• **Selected extract**
╔══

A method of correcting an optical image formed by an optical system, the method including obtaining a map indicative of a polarization dependent property of the optical system across a pupil plane of the optical system for each spatial position in an image plane of the optical system, combining the map indicative of the polarization dependent property of the optical system with a radiation map of the intensity and polarization of an input radiation beam to form an image map, and using the image map to correct an optical image formed by directing the input radiation beam through the optical system.

Claims

exact text as granted — not AI-modified
The invention claimed is: 
     
       1. A lithographic apparatus comprising:
 a support configured to hold a substrate; 
 a projection system configured to project a patterned radiation beam onto a target portion of the substrate to form an image thereon; and 
 an image correction system configured to:
 determine a retardation map of the image formed on the substrate; 
 determine an aberration map of the image formed on the substrate; 
 combine the retardation and aberration maps into a lithographic target map; and 
 correct, based on the lithographic target map, subsequent ones of the image formed on the substrate. 
 
 
     
     
       2. The lithographic apparatus of  claim 1 , wherein the image correction system is further configured to adjust the position of one or more optical elements of the projection system.

╚══

In the patent text, which two maps does the image correction system in claim 1 combine into a lithographic target map?

• **Stored data**
╔══

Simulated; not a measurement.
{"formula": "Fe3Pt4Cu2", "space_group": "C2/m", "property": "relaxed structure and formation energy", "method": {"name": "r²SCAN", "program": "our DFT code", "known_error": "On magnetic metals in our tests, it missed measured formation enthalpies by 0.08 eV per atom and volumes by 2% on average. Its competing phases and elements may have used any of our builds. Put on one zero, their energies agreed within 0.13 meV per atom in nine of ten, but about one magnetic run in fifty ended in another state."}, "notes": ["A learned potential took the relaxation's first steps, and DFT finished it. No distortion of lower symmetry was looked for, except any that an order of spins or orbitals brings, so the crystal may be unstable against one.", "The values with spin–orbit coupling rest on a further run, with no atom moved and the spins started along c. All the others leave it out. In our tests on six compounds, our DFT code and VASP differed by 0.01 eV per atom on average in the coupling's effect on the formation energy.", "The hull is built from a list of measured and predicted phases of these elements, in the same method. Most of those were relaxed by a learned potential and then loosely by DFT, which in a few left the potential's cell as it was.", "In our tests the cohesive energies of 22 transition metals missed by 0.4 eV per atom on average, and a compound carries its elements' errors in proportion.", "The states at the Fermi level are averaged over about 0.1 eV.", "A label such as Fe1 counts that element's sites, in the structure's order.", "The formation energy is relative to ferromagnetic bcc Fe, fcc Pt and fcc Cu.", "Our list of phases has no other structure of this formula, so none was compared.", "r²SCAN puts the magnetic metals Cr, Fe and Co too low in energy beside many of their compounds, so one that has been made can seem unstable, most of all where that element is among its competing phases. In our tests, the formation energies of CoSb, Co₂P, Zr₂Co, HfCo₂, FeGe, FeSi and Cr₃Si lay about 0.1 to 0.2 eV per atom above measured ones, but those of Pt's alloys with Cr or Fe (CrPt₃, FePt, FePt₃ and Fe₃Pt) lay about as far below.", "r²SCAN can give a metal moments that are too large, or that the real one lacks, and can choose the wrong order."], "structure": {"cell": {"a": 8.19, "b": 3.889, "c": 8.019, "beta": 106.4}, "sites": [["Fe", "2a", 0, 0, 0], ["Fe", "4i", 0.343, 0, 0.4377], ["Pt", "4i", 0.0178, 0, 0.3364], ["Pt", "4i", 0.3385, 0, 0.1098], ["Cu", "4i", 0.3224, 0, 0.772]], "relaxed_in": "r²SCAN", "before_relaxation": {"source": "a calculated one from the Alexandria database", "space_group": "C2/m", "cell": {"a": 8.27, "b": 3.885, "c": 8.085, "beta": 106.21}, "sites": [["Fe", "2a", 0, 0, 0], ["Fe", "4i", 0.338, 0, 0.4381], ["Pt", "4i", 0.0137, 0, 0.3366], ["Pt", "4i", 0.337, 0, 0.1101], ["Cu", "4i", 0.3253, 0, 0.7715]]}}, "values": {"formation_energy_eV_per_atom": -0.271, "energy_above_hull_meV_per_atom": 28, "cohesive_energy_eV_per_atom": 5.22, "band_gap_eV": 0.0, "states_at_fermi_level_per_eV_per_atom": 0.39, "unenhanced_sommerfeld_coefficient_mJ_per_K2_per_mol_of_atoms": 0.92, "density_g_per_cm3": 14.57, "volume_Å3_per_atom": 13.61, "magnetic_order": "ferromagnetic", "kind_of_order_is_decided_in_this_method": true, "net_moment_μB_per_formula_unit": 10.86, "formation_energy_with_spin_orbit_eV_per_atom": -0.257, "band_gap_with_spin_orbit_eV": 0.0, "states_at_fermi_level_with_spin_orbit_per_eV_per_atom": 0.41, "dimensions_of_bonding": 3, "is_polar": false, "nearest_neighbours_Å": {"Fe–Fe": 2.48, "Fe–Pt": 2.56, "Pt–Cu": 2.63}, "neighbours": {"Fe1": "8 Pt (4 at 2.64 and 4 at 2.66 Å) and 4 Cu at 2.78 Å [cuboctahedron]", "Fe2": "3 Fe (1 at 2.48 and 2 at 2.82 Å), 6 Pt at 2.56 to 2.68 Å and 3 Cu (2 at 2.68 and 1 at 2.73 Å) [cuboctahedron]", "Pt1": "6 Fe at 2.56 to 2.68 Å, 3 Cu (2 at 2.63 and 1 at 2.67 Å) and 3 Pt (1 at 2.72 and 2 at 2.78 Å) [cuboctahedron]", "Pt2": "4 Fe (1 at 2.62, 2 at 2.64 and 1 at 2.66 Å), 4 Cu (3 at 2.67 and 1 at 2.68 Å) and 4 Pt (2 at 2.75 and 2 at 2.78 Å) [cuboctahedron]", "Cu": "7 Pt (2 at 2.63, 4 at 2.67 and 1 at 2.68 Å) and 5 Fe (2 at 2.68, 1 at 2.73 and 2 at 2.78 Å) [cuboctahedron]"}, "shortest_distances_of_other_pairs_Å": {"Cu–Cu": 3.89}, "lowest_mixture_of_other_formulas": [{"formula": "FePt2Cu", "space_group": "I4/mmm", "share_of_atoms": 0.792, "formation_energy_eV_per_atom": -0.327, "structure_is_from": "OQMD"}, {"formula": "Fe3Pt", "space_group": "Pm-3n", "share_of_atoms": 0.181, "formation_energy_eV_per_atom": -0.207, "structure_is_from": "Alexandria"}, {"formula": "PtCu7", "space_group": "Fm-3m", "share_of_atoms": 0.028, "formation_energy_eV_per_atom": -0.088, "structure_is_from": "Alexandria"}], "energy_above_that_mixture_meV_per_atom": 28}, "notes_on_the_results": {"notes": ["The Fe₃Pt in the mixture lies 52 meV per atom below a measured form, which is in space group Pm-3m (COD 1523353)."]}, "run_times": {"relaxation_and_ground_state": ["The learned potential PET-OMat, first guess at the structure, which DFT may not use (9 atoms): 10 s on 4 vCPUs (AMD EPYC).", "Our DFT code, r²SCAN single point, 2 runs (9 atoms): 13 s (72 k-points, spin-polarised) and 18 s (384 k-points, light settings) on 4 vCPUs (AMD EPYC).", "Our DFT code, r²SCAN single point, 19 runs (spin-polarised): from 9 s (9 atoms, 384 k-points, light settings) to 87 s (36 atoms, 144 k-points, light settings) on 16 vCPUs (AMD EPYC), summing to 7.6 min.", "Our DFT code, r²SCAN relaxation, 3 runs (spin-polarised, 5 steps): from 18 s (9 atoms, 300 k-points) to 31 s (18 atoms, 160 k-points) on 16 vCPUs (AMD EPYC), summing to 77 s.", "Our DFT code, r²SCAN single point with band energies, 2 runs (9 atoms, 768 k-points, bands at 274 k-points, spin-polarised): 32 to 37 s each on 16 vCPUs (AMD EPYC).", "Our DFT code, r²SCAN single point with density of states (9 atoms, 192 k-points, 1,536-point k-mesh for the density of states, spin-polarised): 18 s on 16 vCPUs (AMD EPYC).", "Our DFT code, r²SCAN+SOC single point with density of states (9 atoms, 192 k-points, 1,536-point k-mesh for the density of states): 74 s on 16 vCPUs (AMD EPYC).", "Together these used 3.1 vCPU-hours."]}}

╚══

• **Solved exercise**
The retardation map and the aberration map of the image formed on the substrate.